### WORK TO BE COMPLETED:
Check each statement against the blog post on mindfulness of feeling below. Answer yes if it agrees with the post or no if it does not, and quote the deciding words exactly. (a) A feeling tone is present in every moment of experience. (b) The mindful awareness of feeling tones is the third of the four foundations. (c) The second phase of absorption includes applied thought.

A personal blog by a graying (mostly Anglo with light African-American roots) gay left leaning liberal progressive married college-educated Buddhist Baha'i BBC/NPR-listening Professor Emeritus now following the Dharma in Minas Gerais, Brasil.
Sunday, October 13, 2024
Via Dhamma Wheel | Right Mindfulness and Concentration: Establishing Mindfulness of Feeling and Abiding in the Second Jhāna
RIGHT MINDFULNESS Establishing Mindfulness of Feeling
A person goes to the forest
or to the root of a tree or to an empty place and sits down. Having
crossed the legs, one sets the body erect. One establishes the presence
of mindfulness. (MN 10) One is aware: “Ardent, fully aware, mindful, I
am content.” (SN 47.10)
When feeling a common neither-pleasant-nor-painful feeling, one is
aware: “Feeling a common neither-pleasant-nor-painful feeling.” When
feeling an uncommon neither-pleasant-nor-painful feeling, one is aware:
“Feeling an uncommon neither-pleasant-nor-painful feeling.”. . . One is
just aware, just mindful: “There is feeling.” And one abides not
clinging to anything in the world. (MN 10)
Reflection
A feeling tone
accompanies every moment of experience, and it changes at every moment.
We generally just accept this and are influenced by it but without
conscious awareness. The stream of feelings flows as constantly as the
stream of consciousness, and modulates on a spectrum from extremely
pleasant through moderately pleasant, mildly pleasant, neutral, mildly
painful, and moderately painful to extremely painful.
Daily Practice
The second of
the four foundations on which mindfulness practice is established is the
mindful awareness of feeling tones. This requires isolating them in
your experience, since they are usually blended in with everything else.
Make a point of selecting just the strand of experience that carries a
feeling tone—good, bad or neutral. Not whether you like it or not, just
how it feels. You will learn with practice how to focus on this regularly.
RIGHT CONCENTRATION Approaching and Abiding in the Second Phase of Absorption (2nd Jhāna)
With the stilling of applied and
sustained thought, one enters upon and abides in the second phase of
absorption, which has inner clarity and singleness of mind, without
applied thought and sustained thought, with joy and the pleasure born of
concentration. (MN 4)

### DATA EXCERPTS:
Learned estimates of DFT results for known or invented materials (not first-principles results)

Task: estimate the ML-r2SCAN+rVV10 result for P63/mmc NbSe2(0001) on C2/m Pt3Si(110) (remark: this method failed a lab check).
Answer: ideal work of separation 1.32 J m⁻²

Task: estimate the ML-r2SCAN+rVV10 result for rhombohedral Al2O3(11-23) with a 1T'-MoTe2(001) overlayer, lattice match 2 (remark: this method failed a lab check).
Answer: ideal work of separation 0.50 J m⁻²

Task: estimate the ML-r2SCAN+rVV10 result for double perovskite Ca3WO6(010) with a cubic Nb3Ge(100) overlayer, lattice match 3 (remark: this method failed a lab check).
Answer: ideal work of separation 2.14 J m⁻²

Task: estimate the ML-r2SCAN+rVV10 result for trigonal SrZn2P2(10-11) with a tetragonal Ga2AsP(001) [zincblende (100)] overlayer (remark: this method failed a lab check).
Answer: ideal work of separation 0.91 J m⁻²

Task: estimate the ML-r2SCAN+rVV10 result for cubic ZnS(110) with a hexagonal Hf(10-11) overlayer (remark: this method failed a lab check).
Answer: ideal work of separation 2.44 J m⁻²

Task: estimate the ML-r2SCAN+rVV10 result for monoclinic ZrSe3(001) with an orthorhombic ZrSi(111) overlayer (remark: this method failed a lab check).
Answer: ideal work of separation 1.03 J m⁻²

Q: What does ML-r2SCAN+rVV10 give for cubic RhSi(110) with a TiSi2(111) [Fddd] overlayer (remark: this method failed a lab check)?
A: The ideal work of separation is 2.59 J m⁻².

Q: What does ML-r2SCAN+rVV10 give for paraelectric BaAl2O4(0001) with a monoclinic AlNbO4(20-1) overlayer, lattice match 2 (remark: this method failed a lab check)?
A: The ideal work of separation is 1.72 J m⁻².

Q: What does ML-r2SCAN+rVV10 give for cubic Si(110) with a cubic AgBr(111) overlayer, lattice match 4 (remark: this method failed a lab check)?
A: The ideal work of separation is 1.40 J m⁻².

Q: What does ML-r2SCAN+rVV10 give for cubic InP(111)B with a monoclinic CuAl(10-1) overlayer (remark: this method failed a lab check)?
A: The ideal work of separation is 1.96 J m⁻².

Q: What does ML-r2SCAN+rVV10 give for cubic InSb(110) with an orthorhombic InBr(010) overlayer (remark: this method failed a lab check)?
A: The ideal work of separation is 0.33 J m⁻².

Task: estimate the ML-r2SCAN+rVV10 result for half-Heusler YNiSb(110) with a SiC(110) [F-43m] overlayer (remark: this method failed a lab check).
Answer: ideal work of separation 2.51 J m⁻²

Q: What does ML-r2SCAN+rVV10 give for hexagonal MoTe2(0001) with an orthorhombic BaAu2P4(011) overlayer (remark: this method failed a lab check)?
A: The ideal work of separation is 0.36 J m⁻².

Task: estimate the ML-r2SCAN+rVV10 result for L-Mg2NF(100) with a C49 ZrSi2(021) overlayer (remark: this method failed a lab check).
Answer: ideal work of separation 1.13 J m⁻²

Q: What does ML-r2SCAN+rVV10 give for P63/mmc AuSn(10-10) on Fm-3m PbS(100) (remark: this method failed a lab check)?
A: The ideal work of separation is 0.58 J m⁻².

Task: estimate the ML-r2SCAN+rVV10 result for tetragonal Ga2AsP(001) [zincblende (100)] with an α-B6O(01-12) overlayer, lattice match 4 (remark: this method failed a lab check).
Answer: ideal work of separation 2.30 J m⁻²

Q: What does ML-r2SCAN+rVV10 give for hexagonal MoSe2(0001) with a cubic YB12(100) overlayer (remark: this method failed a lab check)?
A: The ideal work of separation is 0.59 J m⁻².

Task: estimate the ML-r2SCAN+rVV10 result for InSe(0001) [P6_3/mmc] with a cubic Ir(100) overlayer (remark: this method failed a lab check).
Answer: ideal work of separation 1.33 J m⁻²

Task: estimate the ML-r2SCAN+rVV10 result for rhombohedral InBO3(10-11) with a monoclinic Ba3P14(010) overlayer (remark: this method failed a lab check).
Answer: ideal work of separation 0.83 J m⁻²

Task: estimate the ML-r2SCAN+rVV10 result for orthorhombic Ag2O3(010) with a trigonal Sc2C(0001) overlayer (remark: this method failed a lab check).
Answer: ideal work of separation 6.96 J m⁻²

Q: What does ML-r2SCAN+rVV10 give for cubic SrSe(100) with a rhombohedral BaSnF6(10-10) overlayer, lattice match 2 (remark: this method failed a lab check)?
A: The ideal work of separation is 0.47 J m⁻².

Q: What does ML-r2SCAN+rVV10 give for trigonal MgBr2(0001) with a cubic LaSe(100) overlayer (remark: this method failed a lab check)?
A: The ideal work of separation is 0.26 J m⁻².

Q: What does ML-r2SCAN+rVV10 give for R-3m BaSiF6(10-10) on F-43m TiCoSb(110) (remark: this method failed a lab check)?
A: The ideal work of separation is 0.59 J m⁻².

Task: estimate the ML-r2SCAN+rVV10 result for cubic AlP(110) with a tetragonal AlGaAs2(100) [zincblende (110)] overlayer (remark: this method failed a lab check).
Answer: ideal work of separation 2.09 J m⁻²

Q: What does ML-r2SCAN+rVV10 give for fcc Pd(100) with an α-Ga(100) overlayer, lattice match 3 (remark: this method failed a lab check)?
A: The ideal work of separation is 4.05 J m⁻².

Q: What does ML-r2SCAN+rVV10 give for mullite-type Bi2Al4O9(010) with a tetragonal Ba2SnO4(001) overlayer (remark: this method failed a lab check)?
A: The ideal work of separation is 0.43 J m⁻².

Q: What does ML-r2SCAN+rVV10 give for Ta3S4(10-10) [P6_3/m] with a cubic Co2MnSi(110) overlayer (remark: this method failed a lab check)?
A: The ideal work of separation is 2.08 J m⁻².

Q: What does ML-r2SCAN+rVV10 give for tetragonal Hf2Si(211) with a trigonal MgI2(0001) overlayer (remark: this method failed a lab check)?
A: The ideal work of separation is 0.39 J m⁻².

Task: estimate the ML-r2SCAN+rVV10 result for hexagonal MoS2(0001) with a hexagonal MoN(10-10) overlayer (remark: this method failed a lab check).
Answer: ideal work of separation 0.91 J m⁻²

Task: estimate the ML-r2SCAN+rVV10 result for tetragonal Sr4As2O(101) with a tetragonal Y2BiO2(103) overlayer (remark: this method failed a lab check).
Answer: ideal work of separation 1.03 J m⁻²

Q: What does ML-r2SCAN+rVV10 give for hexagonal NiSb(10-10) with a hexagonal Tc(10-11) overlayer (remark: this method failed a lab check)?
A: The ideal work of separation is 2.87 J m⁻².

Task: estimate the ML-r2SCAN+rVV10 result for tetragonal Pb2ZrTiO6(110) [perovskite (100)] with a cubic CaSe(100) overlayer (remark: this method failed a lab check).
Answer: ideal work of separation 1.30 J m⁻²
* * *
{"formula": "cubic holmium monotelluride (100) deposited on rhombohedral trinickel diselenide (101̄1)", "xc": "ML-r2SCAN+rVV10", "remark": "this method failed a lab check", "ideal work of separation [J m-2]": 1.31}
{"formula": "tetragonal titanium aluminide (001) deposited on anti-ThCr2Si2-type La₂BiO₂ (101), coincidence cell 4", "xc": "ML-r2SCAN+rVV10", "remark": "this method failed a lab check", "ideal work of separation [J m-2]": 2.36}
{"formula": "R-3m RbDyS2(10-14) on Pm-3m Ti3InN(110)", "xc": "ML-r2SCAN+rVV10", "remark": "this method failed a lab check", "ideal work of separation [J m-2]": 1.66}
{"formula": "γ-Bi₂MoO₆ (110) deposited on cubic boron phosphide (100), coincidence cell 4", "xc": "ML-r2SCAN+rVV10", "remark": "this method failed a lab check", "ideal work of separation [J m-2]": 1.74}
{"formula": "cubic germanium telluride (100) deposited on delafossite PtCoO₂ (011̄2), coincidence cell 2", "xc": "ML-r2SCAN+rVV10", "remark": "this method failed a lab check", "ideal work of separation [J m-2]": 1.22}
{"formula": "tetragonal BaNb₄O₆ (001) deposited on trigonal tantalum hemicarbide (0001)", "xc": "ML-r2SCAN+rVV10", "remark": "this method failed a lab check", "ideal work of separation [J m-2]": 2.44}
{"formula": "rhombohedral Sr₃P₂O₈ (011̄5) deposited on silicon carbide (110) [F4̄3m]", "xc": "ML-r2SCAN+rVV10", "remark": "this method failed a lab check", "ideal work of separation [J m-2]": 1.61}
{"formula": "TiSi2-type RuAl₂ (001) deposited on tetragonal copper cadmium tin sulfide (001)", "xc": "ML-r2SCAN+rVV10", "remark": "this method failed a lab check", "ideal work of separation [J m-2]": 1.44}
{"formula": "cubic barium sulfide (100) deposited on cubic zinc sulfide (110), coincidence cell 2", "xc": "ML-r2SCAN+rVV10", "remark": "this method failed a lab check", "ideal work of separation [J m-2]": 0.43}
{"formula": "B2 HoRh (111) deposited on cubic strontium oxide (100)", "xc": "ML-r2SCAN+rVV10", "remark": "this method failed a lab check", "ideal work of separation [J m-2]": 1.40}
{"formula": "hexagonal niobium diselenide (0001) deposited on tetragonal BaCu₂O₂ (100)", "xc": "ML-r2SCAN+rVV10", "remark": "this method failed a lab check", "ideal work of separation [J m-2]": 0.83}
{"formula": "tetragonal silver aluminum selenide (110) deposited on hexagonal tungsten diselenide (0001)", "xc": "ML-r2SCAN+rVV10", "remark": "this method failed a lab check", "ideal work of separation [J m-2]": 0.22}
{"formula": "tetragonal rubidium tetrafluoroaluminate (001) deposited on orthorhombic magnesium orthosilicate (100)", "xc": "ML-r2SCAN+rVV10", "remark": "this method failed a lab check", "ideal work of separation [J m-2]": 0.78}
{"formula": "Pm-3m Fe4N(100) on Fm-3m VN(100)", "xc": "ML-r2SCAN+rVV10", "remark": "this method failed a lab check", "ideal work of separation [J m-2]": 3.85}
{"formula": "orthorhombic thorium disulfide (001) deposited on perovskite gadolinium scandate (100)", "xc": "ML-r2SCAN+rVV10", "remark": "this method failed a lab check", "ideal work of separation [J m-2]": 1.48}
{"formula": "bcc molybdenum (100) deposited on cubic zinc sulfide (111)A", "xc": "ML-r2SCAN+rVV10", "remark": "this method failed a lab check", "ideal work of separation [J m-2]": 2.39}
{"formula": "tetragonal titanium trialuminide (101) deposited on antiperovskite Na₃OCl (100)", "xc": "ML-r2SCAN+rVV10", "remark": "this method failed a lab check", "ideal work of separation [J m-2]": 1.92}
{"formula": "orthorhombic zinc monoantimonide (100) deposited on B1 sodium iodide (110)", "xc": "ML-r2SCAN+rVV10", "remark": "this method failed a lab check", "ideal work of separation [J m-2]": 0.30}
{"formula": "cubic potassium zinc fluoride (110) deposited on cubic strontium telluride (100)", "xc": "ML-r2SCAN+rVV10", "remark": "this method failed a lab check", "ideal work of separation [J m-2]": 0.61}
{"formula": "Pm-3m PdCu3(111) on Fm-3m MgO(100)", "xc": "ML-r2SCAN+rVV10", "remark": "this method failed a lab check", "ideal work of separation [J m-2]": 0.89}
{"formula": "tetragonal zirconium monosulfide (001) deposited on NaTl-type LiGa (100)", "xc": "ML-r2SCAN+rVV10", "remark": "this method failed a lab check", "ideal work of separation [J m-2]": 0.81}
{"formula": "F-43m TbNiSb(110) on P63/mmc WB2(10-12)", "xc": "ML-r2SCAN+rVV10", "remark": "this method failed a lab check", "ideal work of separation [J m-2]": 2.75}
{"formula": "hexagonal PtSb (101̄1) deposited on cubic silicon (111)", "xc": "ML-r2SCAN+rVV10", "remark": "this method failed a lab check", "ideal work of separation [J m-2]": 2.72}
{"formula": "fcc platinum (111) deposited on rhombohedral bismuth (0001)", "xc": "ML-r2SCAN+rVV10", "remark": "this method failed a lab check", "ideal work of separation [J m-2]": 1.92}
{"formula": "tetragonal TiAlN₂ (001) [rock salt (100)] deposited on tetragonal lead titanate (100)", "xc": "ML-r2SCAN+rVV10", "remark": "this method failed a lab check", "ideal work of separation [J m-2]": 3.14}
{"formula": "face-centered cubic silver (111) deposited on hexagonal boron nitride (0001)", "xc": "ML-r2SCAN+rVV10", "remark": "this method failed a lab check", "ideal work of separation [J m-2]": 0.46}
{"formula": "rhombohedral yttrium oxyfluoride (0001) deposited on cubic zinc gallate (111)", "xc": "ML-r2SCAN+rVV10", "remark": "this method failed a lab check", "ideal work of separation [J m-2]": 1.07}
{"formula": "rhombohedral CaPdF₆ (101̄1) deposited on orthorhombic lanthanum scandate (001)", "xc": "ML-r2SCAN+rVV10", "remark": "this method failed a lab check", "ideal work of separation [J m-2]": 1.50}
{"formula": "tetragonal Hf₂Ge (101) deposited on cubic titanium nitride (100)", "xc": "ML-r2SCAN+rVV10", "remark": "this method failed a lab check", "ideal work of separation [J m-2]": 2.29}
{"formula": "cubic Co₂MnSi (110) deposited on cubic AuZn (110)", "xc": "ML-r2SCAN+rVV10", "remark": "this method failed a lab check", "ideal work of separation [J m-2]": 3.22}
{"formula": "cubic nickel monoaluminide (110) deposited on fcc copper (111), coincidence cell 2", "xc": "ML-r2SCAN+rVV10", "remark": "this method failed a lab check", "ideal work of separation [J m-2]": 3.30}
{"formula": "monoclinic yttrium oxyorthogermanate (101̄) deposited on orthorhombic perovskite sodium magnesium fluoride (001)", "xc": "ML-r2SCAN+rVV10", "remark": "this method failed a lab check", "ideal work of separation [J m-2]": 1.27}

### RESULT OF THIS TASK:
(a) Yes: "A feeling tone accompanies every moment of experience"
(b) No: "The second of the four foundations on which mindfulness practice is established is the mindful awareness of feeling tones."
(c) No: "without applied thought and sustained thought"